Top Data Analytic Tools For PhDs


Graduate and doctoral students, as well as academics, should demonstrate competency in using data analysis software to conduct quantitative or qualitative studies. The use of data analytics software and platforms by students and academics to perform predictive analytics functions also has become more common. This blog post looks at some of the best data analytics software for students and academics. 

This post was written by Rachel Simmons, BA (freelance writer) and Dr. Stephanie A. Bosco-Ruggiero (PhD in Social Work) on behalf of Dr. Dave Maslach for the R3ciprocity project (check out the YouTube Channel or the writing feedback software). R3ciprocity helps students, faculty, and researchers by providing an authentic look into PhD and academic life and how to be a successful researcher. For over four years the project has been offering advice, community, and encouragement to students and researchers around the world.

When deciding which analytics software to use for analyzing quantitative or qualitative research data, you may become overwhelmed by all of the options available. Depending on the type of research and data you are collecting you will have many options. For even more tips and recommendations about software, apps, and other helpful programs for academics and students check out this recent blog at blog.r3ciprocity.com. 

What is data analysis software?

Data analysis software and tools enable researchers to enter data from surveys or other data gathering tools, clean the data, analyze the data, create charts and graphics, and more. Data analysis software can be geared toward analyzing quantitative data or qualitative data. Software can be downloaded to your computer or, with some programs, used in the cloud. 

Some data analytics tools are more like apps or smaller software systems. One example is GPower which can help you figure out what sample size you need to attain a certain level of power for different statistical tests. Do some research and you will find some handy apps to use in conjunction with software programs, but probably not in lieu of them.

■ WORK INSTRUCTIONS:
According to the blog post on data analytic tools for PhDs, what can GPower help you figure out?

■ GIVEN INFORMATION:
Computed values

Task: estimate the r2SCAN+D3(BJ) result for a P-for-O substitution (next to 4 Lu) in Lu2Ir2O7 [#227] (1 in 28).
Answer: density of states within about 0.4 eV of the Fermi energy 0.411 states/eV per atom

Q: What does vdW-DF2 give for D019 WIr3 [#194]?
A: The density of states within about 0.4 eV of the Fermi energy is 0.711 states/eV per atom.

Q: What does HSEsol give for a neutral Ti vacancy (site 2 of 2) in Ti6C2NO3 [C2/m] (36-atom cell)?
A: The density of states within about 0.4 eV of the Fermi energy is 0.278 states/eV per atom.

Q: What does LDA give for a Si-for-P substitution (next to 1 B) in GaBPSb [#8] (1 in 6)?
A: The density of states within about 0.4 eV of the Fermi energy is 0.120 states/eV per atom.

Task: estimate the PBEsol result for MgNi2Cu3 [#12].
Answer: density of states within about 0.4 eV of the Fermi energy 0.644 states/eV per atom

Task: estimate the PBEsol result for NaMo6Se8 [#148].
Answer: density of states within about 0.4 eV of the Fermi energy 0.552 states/eV per atom

Task: estimate the r2SCAN result for Hf2S [#164].
Answer: density of states within about 0.4 eV of the Fermi energy 0.293 states/eV per atom

Q: What does HSE06 give for a neutral vacancy on the Nb sublattice (site 1 of 5) in TaNb14Mo [#123] (32-atom cell)?
A: The density of states within about 0.4 eV of the Fermi energy is 1.009 states/eV per atom.

Task: estimate the PBEsol result for Ta3VPt8Ni4 [#23].
Answer: density of states within about 0.4 eV of the Fermi energy 0.617 states/eV per atom, spin polarization around the Fermi energy 3.64 %, highest spin magnetic moment among all atomic sites 0.253 μ_B and mixing energy relative to TaPt2Ni and VPt2Ni in the I-4m2 structure 4.898 meV atom⁻¹

Q: What does v2-sregTM give for Sr2Cu3S5 [#71]?
A: The density of states within about 0.4 eV of the Fermi energy is 0.397 states/eV per atom.

Task: estimate the vdW-DF2 result for Hf2ZrAgN [#123].
Answer: density of states within about 0.4 eV of the Fermi energy 0.592 states/eV per atom

Task: estimate the r2SCAN result for ordered BaIn0.5Ga3.5 [#115].
Answer: density of states within about 0.4 eV of the Fermi energy 0.263 states/eV per atom

Task: estimate the r2SCAN result for an Au-for-Ir substitution in TaMnIr2 [#123] (1 in 16).
Answer: density of states within about 0.4 eV of the Fermi energy 0.560 states/eV per atom, spin polarization around the Fermi energy -30.05 %, total spin moment ms of the cell 28.12 μ_B and highest spin magnetic moment among all atomic sites 3.696 μ_B

Q: What does HSE06 give for a neutral vacancy on the K sublattice in KNa2NiO2 [#139] (30-atom cell)?
A: The density of states within about 0.4 eV of the Fermi energy is 0.029 states/eV per atom, the spin polarization around the Fermi energy is -99.32 %, the total spin moment ms of the cell is 6 μ_B and the highest spin magnetic moment among all atomic sites is 1.448 μ_B.

Q: What does OFR2 give for CaFe6Ge6 [#191]?
A: The density of states within about 0.4 eV of the Fermi energy is 0.764 states/eV per atom and the highest spin magnetic moment among all atomic sites is 1.815 μ_B.

Q: What does vdW-DF-C09 give for an Au-for-Ag substitution (next to 3 Ga and 6 Sc) in ScAgGa [#157] (1 in 9)?
A: The density of states within about 0.4 eV of the Fermi energy is 0.476 states/eV per atom.

Task: estimate the HSE06 result for Ba4MnCuSi6 [#42] (remark: not the ground state).
Answer: density of states within about 0.4 eV of the Fermi energy 0.325 states/eV per atom, spin polarization around the Fermi energy -25.32 %, highest spin magnetic moment among all atomic sites 4.357 μ_B and mixing energy relative to Ba2CuSi3 and Ba2MnSi3 in the Fmmm structure 7.580 meV atom⁻¹

Q: What does r2SCAN+rVV10 give for Ni substituting for Pt in a sheet of PtPdTe3S (1 in 4)?
A: The density of states within about 0.4 eV of the Fermi energy is 0.411 states/eV per atom.

Q: What does PBEsol give for B substituting for O in CaRh3O4 [Pm-3n] (1 in 16)?
A: The density of states within about 0.4 eV of the Fermi energy is 0.841 states/eV per atom.

Task: estimate the HSE06 result for Zr substituting for V (site 3 of 5) in V9Mo2 [C2/m] (3.7% Zr).
Answer: density of states within about 0.4 eV of the Fermi energy 0.917 states/eV per atom

Q: What does r2SCAN give for a Cd-for-Cu substitution in YCu2O4 [#15] (1 in 8)?
A: The density of states within about 0.4 eV of the Fermi energy is 0.124 states/eV per atom, the spin polarization around the Fermi energy is 52.55 %, the total spin moment ms of the cell is 3 μ_B and the highest spin magnetic moment among all atomic sites is 0.578 μ_B.

Task: estimate the PBEsol result for a Fe-for-vanadium substitution in rhombohedral V2O3 (1 in 16) (remark: doubtful).
Answer: density of states within about 0.4 eV of the Fermi energy 0.519 states/eV per atom, spin polarization around the Fermi energy 31.33 %, total spin moment ms of the cell 12.97 μ_B and highest spin magnetic moment among all atomic sites 2.942 μ_B

Q: What does r2SCAN+D4 give for a neutral Mg vacancy (site 1 of 3) in Mg6CuGaO8 [P4/mmm] (32-atom cell)?
A: The density of states within about 0.4 eV of the Fermi energy is 0.103 states/eV per atom.

Q: What does r2SCAN give for a neutral vacancy on the Rh sublattice in Ca2RhZn3 [#166] (24-atom cell)?
A: The density of states within about 0.4 eV of the Fermi energy is 0.529 states/eV per atom.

Crystal & Space group & System & experiment & Method & Remark & Result \\
\hline
MnHg$_2$S$_3$ & I$\bar{4}$m2 & point defect Bi$_{\mathrm{Hg}}$, 1/8 substitution & - & AM05 & doubtful: it includes the strain energy of another functional's geometry & energy of substitution 1.18 eV \\
Si$_2$CGe(110) surface & I$\bar{4}$2d & film thickness 3.5 Å & - & HSE03 & - & calculated direct band gap 1.502 eV \\
ordered MoSe$_{0.5}$Te$_{1.5}$ & P3m1 & point defect As$_{\mathrm{Te}}$ (site 1 of 3), biaxial ε$_∥$ = +1.5% on (0001), 8.33% As & - & rev-vdW-DF2 & - & length of lattice vector a 3.528 Å; c-axis length 13.33 Å; average distance from the dopant site to its 3 nearest neighbors 2.540 Å; ΔV/V (per-atom volumes) -2.627 % \\
YInSc$_3$AlN$_6$ & Cm & - & - & DFT-PBE & doubtful: it includes the strain energy of another functional's geometry & ΔH$_{mix}$ relative to Y$_2$Sc$_3$AlN$_6$ (Cm) and In$_2$Sc$_3$AlN$_6$ (Cm) -6.344 meV atom⁻¹ \\
TiSn$_2$S$_3$Se$_3$ & R3 & isolated sheet, 3L & - & r²SCAN+D3(BJ) & doubtful & CBM depth below vacuum 6.18 eV \\
platinum ditelluride (PtTe$_2$) & P$\bar{3}$m1 & (10$\bar{1}$0) surface, film thickness 10.5 Å & - & WC & - & electronic density of states near the Fermi level (within about 0.2 eV) 0.446 states/eV per atom \\
ZrO2 & P42/nmc & (100) surface, 12.7 Å film & ZrO2 (phase not stated): electron affinity 2.07 eV & revTPSS & - & CBM depth below vacuum 2.08 eV \\
beta-gallium(II) sulfide & P6$_3$/mmc & isolated sheet, 2L & - & PBE0@PBE & - & CBM depth below vacuum 3.27 eV \\
Ni$_2$AuSn(001) surface & Cmcm & film thickness 6.4 Å & - & DFT-PBEsol & - & WF 4.78 eV \\
VPt3 & Pm-3m & (111) surface, 4.5 Å film & - & DFT (LDA) & - & WF 5.81 eV \\
orthorhombic tridymite (silica) & C222$_1$ & (110) surface, film thickness 13.2 Å & SiO2 (amorphous): mean surface energy 0.27 J/m² (surface enthalpy) & TPSS & doubtful: it includes the strain energy of another functional's geometry & surface formation energy 1.83 J m⁻² \\
ordered Cs$_{0.75}$Rb$_{0.25}$H & Pm$\bar{3}$m & - & - & DFT-PBEsol & - & ΔE$_f$ -0.20 eV per atom \\
TaVO$_5$ & P2$_1$/m & - & TaVO5 (Pnma): volume 16.19 Å³/atom (diffraction) & DFT-PBEsol & - & volume 12.8 Å³/atom \\
ordered Hg$_{0.4}$Zn$_{0.6}$S$_{0.8}$Se$_{0.2}$ & R3m & - & - & Stillinger-Weber (force field) & - & bulk modulus 81 GPa \\
V$_2$CoNiSiGe & I2$_1$2$_1$2$_1$ & - & - & DFT-PBE & - & ΔE$_f$ -0.37 eV per atom \\
magnesium orthostannate (Mg$_2$SnO$_4$) & Pbam & (010) surface, film thickness 14.7 Å & - & DFT-PBEsol & - & surface formation energy 1.07 J m⁻² \\
BeCdSSe & R3m & (11-20) surface, 5.8 Å film & - & DFT-PBE & doubtful: it includes the strain energy of another functional's geometry & surface formation energy 0.31 J m⁻² \\
Bi2Te3 & R-3m & - & volume 33.95 Å³/atom (diffraction) & PET-OMAD-S+D3(BJ) (machine-learned potential) & - & volume 31.5 Å³/atom \\
GaAlNAs(11$\bar{2}$0) surface & R3m & film thickness 5.4 Å & - & r²SCAN+rVV10 & doubtful: it includes the strain energy of another functional's geometry & surface formation energy 0.74 J m⁻² \\
ordered Sr$_2$AlTa$_{0.5}$Nb$_{0.5}$O$_6$ & I4/mmm & - & - & DFT-PBEsol & - & ΔE$_f$ -3.12 eV per atom \\
AlIn$_3$NSb$_3$ & R3m & point defect Se$_{\mathrm{N}}$, biaxially strained by +1.2% in the ordered crystal's own (0001) plane, 1 out of 4 & - & RPBE & - & calculated gap between the highest occupied and lowest unoccupied levels 0.000 eV \\
Ru$_2$Pt$_2$NiAl$_5$(110) surface & P4mm & film thickness 4.4 Å & - & DFT-PBEsol & - & electronic density of states near the Fermi level (within about 0.2 eV) 0.833 states/eV per atom \\
NaCdSb & Pnma & (010) surface, 4.7 Å film & - & DFT (r2SCAN) & - & CBM depth below vacuum 3.04 eV \\
SrPb$_2$Ti$_3$O$_9$ & P4mm & - & - & hybrid DFT (HSE06) & - & calculated largest energy gap near the Fermi level 3.040 eV; calculated gap between the highest occupied and lowest unoccupied levels 3.040 eV \\
ordered PbS$_{0.8}$Se$_{0.2}$(11$\bar{2}$0) surface & R$\bar{3}$m & film thickness 4.2 Å & - & DFT-PBEsol & - & surface formation energy 0.26 J m⁻² \\
CoNiCu & - & (100)-oriented film, ~12 Å slab cut parallel to {0001} of the hexagonal parent structure, with Rh occupying the outermost Co sites & - & DFT-PBEsol & - & WF 5.50 eV \\
NiIn$_4$ & Ccce & - & - & DFT-PBE & - & length of lattice vector a 6.260 Å; b-axis length 12.17 Å; c-axis length 6.174 Å; mass density 7.315 g cm⁻³; mean distance to the closest neighbouring atom 2.705 Å; smallest interatomic separation 2.705 Å \\
hexagonal gadolinium oxide(0001) surface & P$\bar{3}$m1 & film thickness 5.8 Å & - & DFT-PBEsol & - & VBM depth below vacuum 5.86 eV \\
β-nickel monoaluminide(110) surface & - & film thickness 12.1 Å & work function 4.8 eV (single crystal, (110) face) & DFT (r2SCAN) & - & WF 4.86 eV \\
ordered In$_{0.6}$Ga$_{0.4}$P$_{0.6}$As$_{0.4}$ & Cm & - & - & DFT-PBE & - & length of lattice vector a 13.77 Å; b-axis length 4.146 Å; c-axis length 10.18 Å; mass density 4.774 g cm⁻³; mean distance to the closest neighbouring atom 2.469 Å; conventional-cell β 119.5 degrees \\
magnesium oxide (MgO) & - & point defect V$_{\mathrm{Mg}}^{0}$, 32-atom supercell, Mg-rich conditions & - & DFT (LDA) & doubtful: it includes the strain energy of another functional's geometry & E$_{form}$ 9.06 eV \\
ZrAl3-type Pd$_3$Tl & I4/mmm & point defect V$_{\mathrm{Pd}}^{0}$ (site 1 of 3), 32-atom supercell & - & DFT (r2SCAN) & - & average outward displacement of the defect's nearest neighbors -0.034 Å; maximum host-atom displacement 0.087 Å \\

■ TASK SOLUTION:
What sample size you need to attain a certain level of power for different statistical tests.